● **Task set**:
1) Answer these short questions from the forum post about converting a dataframe column.
(a) From which type to which type should the column Trandata be converted?
(b) Which character is passed to "value.split" in the function stringToMap?
(c) Which CATEGORY is given for MESSAGEID 09941?
2) Decide whether each statement below agrees with the forum post about converting a dataframe column, replying yes or no and quoting the exact words that settle it.
(a) Trandata is the first column of the dataframe.
(b) The udf that has been written takes a string.
(c) In the row with MESSAGEID 00994, the value of "to" is ABCD.

Reputation: 43
I have a dataframe as shown below. I want to convert the last column Trandata from String Type to MapType. The output should look something similar I have shown in 2nd table.
I have written udf but it takes string and converts to Maptype, I'm struggle to get similar output with sql.row as input. :(
def stringToMap(value: String): Map[String, String] = {
var valMap = collection.mutable.Map[String, String]()
val values = value.split(",")
for (i <- values) {
valMap = valMap + (i.split("=")(0) -> i.split("=")(1))
}
return valMap
}
+--------------+--------+----------------------------------------------------------------------------------------------------------------------------------------------------------------------------------------------------------------------------------------------------------------------------------------------+
|MESSAGEID |CATEGORY|TRANDATA |
+--------------+--------+----------------------------------------------------------------------------------------------------------------------------------------------------------------------------------------------------------------------------------------------------------------------------------------------+
|03010 |A |threadID=123sada,ProcType=InfraLogging,TxnID=4mjx8wfogf
|03011 |A |threadID=xmjxe2j0jz,ProcType=InfraLogging,TxnID=4mjxe2j0tf
|09941 |D |compTxnID=xmawdew0tf,to=ABCD,threadID=4mjxe2j0jz,ProcType=InfraLogging
|00994 |D |compTxnID=xmjxe2j0tf,to=XYZA,threadID=34jxasde0jz,ProcType=InfraLogging
+--------------+--------+----------------------------------------------------------------------------------------------------------------------------------------------------------------------------------------------------------------------------------------------------------------------------------------------+
Table2: Expceted output - 3rd col to be MapType
+--------------+--------+----------------------------------------------------------------------------------------------------------------------------------------------------------------------------------------------------------------------------------------------------------------------------------------------+
|MESSAGEID |CATEGORY|TRANDATA |
+--------------+--------+----------------------------------------------------------------------------------------------------------------------------------------------------------------------------------------------------------------------------------------------------------------------------------------------+
|03010 |A |Map(threadID -> 123sada,ProcType -> InfraLogging,TxnID -> 4mjx8wfogf)

● **Records**:
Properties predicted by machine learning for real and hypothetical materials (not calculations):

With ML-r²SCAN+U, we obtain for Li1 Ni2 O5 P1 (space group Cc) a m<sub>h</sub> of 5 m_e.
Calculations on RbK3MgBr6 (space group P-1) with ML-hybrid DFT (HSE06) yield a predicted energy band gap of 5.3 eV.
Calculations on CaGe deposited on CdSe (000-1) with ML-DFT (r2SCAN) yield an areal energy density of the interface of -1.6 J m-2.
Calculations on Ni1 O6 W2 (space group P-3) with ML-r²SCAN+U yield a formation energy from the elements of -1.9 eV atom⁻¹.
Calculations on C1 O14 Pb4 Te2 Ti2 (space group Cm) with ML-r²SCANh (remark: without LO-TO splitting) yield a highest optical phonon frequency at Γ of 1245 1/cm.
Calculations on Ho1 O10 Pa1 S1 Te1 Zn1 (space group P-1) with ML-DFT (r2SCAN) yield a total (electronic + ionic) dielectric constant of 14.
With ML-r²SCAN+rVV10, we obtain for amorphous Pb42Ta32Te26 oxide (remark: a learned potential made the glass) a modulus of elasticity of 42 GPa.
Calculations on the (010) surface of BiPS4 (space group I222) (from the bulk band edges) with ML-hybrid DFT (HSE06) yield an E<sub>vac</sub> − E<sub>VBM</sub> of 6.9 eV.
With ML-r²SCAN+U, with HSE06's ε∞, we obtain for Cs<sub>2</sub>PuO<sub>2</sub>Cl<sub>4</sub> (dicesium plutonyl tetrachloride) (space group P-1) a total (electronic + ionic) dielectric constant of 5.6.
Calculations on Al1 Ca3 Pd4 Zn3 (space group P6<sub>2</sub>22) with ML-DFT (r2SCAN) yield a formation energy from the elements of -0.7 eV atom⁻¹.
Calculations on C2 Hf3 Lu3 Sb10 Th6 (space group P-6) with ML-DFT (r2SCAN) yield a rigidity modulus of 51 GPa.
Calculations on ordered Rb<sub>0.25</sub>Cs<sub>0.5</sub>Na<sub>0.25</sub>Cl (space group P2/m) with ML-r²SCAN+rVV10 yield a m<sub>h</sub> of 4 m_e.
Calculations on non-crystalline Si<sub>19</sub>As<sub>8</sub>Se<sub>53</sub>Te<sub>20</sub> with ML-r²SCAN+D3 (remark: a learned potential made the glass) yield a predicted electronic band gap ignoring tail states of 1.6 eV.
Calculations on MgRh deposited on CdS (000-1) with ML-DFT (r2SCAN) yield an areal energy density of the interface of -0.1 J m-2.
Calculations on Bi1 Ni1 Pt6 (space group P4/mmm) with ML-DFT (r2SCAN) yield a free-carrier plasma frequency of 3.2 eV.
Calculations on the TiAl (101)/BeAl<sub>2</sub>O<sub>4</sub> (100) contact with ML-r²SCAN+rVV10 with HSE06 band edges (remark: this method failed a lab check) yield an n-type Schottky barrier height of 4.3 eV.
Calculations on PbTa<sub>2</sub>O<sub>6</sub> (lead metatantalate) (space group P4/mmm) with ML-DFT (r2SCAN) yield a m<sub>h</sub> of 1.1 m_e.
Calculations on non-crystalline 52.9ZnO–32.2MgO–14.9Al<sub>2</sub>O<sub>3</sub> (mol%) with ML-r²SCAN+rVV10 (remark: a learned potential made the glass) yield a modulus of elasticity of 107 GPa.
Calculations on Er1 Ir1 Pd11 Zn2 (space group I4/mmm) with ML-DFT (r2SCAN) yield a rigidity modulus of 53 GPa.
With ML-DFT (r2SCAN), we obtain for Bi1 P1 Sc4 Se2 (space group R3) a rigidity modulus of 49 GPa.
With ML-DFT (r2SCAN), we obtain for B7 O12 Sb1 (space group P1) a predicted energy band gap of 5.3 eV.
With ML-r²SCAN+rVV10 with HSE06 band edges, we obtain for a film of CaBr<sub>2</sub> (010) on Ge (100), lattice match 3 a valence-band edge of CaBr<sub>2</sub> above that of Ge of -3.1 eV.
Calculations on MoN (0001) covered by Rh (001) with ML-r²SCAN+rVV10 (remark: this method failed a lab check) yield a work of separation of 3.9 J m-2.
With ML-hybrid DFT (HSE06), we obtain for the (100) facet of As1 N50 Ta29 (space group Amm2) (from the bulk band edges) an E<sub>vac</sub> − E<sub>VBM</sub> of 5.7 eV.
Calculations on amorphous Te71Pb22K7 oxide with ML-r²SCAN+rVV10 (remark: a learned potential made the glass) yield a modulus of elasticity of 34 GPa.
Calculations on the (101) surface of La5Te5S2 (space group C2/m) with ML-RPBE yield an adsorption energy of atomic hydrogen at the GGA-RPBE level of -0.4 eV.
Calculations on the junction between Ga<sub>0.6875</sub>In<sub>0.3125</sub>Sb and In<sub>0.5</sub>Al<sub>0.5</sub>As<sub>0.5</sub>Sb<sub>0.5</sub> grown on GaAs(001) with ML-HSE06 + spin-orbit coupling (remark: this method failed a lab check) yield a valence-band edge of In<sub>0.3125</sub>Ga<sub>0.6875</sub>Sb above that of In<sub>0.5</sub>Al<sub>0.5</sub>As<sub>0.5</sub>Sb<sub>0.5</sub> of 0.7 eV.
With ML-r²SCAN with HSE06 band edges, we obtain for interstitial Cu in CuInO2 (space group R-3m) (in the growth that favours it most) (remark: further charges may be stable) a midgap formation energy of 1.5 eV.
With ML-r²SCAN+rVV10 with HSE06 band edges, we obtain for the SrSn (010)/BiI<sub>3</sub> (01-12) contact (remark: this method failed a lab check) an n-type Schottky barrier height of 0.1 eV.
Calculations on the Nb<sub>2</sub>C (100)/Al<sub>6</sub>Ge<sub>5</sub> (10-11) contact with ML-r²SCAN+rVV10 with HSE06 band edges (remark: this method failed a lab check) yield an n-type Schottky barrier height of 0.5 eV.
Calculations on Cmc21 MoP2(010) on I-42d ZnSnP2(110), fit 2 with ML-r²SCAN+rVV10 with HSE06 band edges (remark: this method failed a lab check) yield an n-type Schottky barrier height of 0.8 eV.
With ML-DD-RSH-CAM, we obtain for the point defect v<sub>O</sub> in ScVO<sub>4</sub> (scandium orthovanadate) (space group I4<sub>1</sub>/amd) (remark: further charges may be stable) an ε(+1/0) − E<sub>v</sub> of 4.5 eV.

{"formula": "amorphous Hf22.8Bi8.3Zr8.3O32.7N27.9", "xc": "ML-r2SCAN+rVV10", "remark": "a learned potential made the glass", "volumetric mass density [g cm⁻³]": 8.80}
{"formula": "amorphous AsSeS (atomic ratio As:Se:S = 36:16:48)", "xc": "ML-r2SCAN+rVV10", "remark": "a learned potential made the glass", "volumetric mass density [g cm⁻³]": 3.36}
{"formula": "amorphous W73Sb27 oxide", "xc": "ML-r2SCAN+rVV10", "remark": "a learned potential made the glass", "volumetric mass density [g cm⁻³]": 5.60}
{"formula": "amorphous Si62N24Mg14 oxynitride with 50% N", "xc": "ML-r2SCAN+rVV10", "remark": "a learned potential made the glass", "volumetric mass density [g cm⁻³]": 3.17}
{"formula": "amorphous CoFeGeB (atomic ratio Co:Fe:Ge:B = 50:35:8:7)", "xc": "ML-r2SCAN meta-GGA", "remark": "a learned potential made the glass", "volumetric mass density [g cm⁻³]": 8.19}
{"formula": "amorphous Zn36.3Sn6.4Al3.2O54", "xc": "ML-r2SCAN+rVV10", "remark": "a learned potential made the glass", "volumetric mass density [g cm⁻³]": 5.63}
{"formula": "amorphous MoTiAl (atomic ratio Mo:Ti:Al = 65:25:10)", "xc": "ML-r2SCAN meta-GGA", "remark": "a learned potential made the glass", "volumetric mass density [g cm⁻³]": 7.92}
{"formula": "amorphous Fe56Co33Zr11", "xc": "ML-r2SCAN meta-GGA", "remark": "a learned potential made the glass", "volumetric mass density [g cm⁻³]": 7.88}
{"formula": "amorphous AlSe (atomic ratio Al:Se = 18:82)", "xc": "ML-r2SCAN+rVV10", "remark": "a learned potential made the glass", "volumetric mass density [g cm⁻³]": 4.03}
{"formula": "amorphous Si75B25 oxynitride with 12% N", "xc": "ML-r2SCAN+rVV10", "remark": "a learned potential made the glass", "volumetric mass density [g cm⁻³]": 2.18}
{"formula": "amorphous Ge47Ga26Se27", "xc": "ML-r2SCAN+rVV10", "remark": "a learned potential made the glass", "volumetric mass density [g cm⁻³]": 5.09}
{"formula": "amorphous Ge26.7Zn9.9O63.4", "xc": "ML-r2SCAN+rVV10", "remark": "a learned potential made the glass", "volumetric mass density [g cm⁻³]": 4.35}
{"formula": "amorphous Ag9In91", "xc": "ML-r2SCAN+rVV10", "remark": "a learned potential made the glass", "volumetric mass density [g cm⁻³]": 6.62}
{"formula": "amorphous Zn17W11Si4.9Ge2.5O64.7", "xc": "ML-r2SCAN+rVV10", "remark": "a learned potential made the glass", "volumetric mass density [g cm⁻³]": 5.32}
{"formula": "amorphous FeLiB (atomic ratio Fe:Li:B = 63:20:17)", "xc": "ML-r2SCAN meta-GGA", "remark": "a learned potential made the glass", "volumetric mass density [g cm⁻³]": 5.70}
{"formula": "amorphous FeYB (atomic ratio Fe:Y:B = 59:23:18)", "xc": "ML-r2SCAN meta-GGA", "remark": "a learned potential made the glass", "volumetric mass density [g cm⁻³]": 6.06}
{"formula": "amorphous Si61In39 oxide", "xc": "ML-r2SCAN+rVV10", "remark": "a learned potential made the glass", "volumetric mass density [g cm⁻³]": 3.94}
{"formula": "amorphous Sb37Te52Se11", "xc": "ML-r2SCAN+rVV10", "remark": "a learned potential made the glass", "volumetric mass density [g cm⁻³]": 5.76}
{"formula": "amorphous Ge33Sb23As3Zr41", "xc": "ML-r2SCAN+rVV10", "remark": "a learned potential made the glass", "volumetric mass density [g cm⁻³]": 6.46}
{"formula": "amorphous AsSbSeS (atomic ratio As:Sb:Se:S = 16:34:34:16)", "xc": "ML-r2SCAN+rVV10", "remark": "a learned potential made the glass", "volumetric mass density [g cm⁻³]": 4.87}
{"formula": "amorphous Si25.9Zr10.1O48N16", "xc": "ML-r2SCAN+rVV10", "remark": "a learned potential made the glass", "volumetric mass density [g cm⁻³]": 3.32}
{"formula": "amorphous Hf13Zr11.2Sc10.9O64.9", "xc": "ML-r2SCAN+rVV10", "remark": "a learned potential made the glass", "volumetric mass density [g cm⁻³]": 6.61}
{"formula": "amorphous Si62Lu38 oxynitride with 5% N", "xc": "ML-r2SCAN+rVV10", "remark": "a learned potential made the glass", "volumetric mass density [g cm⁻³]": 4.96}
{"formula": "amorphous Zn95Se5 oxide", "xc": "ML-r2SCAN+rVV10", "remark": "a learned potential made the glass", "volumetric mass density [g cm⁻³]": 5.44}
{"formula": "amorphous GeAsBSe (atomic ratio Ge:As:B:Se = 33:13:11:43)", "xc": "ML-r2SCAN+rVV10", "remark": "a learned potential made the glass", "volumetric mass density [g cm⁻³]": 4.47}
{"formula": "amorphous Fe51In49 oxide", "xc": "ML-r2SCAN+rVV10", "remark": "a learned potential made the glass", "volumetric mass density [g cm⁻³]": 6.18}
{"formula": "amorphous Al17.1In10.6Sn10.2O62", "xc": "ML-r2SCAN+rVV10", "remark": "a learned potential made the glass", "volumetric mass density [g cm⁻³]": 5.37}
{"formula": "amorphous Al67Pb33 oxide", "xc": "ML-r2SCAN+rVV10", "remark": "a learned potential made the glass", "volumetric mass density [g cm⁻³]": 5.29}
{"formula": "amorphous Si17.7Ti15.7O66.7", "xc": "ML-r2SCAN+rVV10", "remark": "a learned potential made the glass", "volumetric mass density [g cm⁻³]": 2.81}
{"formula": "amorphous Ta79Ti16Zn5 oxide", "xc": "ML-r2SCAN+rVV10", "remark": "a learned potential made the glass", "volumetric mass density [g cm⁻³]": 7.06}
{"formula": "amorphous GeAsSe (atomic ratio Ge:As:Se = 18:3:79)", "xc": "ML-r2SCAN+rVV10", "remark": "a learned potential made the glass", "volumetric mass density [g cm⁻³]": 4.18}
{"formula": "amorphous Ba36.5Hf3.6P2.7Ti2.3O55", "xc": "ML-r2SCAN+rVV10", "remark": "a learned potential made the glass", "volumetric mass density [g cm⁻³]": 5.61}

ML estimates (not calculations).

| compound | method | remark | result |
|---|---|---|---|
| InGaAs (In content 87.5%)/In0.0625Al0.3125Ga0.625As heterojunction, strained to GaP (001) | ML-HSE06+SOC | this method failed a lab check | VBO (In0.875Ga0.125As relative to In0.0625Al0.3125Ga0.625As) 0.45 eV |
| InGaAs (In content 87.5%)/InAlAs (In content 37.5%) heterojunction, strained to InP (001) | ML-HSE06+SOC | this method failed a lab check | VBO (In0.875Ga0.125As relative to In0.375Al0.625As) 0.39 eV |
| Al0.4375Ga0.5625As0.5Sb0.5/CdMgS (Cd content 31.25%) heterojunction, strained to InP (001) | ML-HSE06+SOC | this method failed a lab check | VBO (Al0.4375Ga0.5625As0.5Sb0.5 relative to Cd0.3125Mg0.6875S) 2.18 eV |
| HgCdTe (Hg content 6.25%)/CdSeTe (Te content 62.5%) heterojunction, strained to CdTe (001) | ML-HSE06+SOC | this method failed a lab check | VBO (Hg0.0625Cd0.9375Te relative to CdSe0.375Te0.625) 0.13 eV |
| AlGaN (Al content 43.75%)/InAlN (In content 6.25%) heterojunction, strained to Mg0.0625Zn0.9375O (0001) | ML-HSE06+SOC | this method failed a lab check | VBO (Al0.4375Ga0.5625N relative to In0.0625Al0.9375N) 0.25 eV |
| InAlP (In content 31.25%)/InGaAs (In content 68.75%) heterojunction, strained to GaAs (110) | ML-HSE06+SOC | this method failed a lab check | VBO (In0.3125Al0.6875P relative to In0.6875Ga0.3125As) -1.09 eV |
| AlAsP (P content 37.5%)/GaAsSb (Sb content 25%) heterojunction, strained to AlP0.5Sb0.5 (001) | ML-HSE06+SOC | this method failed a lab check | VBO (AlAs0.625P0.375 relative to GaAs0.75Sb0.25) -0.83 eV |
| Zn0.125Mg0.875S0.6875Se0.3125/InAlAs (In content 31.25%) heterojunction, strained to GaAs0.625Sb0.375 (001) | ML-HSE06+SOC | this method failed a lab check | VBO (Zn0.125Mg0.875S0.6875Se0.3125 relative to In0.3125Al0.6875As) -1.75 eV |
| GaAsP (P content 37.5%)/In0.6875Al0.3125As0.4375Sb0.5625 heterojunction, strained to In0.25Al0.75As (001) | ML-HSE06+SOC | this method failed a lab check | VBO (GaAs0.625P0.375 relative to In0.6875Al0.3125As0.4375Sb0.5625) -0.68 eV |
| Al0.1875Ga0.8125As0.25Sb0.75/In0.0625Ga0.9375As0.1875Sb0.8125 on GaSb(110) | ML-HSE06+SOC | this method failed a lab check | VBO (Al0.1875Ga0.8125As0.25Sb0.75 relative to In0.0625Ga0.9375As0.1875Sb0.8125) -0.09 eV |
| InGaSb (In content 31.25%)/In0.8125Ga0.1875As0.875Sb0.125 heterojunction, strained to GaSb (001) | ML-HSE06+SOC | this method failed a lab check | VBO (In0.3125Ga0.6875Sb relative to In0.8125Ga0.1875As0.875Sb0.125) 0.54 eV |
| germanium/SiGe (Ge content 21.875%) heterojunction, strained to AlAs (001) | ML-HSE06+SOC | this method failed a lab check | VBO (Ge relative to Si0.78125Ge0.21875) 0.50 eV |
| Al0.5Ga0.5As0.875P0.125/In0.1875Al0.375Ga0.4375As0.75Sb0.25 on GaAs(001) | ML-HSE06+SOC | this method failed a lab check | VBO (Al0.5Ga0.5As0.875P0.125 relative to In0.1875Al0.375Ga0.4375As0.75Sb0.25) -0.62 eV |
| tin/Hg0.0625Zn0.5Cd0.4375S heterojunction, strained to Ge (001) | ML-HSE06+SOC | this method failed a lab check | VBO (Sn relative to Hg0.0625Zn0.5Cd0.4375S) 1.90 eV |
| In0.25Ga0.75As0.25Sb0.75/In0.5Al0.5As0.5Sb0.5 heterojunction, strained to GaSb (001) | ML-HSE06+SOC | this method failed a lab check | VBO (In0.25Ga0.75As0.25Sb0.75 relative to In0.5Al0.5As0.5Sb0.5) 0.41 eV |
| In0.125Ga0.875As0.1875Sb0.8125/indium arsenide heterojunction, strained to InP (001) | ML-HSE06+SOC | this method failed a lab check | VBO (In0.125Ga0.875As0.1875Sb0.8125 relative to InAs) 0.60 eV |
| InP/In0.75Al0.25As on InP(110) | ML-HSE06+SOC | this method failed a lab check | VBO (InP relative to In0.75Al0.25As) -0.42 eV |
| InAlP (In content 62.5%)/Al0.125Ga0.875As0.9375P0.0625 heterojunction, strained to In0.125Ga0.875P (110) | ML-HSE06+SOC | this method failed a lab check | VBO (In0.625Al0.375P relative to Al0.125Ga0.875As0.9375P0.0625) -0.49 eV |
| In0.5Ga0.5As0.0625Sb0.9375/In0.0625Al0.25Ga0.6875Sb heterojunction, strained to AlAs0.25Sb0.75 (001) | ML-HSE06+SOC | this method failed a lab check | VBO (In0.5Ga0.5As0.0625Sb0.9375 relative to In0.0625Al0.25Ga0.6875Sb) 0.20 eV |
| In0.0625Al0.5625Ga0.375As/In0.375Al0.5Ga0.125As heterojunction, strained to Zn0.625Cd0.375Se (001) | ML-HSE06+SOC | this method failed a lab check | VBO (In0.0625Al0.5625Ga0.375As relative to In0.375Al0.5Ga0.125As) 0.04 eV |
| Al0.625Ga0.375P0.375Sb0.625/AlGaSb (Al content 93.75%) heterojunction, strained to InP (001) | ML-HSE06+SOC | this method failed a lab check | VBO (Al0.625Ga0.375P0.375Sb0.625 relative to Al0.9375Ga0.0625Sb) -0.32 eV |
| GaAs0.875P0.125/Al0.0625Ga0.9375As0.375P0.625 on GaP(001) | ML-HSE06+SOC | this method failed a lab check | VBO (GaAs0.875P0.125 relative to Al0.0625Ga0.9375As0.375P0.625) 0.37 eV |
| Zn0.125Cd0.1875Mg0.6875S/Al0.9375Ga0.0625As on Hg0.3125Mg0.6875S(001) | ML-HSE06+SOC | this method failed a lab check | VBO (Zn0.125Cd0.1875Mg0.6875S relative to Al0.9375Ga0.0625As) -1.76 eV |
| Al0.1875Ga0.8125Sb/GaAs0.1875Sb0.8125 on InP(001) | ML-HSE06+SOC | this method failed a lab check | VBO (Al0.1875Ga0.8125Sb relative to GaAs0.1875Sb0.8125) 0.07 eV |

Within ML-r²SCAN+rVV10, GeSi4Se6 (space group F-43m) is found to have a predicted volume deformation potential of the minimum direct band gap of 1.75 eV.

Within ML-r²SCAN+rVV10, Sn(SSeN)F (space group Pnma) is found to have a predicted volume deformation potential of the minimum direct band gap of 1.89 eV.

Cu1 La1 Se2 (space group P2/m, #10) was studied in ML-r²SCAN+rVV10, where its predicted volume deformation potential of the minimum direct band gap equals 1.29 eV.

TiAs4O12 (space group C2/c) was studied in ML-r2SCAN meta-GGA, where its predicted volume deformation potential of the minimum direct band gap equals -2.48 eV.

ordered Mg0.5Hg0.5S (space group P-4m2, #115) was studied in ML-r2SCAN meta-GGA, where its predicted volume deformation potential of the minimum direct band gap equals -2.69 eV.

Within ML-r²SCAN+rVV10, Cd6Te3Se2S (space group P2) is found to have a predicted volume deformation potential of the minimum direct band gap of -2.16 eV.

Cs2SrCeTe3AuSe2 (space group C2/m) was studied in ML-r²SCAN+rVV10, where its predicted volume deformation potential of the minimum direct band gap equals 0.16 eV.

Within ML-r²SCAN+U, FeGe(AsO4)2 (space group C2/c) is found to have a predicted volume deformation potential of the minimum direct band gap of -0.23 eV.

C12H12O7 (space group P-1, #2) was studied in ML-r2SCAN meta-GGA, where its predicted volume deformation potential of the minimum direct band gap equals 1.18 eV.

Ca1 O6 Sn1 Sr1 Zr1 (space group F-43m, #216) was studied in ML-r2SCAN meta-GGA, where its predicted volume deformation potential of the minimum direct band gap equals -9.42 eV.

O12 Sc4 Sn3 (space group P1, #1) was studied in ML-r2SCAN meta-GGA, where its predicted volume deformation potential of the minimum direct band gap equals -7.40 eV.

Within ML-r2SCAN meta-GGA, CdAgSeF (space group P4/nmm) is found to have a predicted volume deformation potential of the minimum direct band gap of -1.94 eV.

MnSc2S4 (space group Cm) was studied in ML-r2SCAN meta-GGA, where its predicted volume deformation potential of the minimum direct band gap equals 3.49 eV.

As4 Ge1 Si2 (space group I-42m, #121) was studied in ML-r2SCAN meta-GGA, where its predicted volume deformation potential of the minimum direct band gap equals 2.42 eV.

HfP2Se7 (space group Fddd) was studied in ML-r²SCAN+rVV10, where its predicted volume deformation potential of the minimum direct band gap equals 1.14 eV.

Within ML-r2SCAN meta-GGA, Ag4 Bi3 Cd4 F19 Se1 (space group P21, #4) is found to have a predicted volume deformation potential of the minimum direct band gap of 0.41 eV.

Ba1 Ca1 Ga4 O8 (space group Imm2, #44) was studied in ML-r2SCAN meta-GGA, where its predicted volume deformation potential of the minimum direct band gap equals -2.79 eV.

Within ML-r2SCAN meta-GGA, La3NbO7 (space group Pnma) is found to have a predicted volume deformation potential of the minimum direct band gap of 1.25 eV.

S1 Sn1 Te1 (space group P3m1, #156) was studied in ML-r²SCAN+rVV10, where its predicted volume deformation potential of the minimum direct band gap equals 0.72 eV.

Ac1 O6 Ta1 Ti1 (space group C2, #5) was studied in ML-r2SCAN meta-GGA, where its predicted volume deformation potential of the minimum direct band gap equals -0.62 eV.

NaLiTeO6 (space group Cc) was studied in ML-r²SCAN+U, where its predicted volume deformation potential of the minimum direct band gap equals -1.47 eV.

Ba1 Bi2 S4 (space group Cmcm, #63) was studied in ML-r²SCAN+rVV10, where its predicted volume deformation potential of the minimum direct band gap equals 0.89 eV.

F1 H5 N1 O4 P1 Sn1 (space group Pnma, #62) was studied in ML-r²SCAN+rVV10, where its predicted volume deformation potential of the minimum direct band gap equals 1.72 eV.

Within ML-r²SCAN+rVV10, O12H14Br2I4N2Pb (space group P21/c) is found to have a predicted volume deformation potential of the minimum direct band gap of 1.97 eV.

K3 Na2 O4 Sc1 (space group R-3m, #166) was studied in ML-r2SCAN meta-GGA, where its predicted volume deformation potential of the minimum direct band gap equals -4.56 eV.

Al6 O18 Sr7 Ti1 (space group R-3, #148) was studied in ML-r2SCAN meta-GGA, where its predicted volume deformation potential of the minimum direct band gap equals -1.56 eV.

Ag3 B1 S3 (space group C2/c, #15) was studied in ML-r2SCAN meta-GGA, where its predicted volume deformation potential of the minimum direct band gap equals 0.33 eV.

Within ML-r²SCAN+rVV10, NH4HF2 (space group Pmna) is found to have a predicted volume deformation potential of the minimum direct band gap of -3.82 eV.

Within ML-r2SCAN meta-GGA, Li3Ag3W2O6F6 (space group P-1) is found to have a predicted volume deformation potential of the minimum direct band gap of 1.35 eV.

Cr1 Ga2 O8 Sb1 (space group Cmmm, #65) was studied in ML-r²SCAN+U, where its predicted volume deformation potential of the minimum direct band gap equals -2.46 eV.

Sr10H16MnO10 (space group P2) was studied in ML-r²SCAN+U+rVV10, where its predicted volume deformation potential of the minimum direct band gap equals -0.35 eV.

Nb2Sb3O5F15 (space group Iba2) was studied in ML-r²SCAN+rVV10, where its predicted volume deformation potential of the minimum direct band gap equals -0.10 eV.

● **Written answers**:
1)
(a) From String Type to MapType.
(b) A comma (",").
(c) D

2)
(a) No: "the last column Trandata"
(b) Yes: "it takes string and converts to Maptype"
(c) No: "to=XYZA"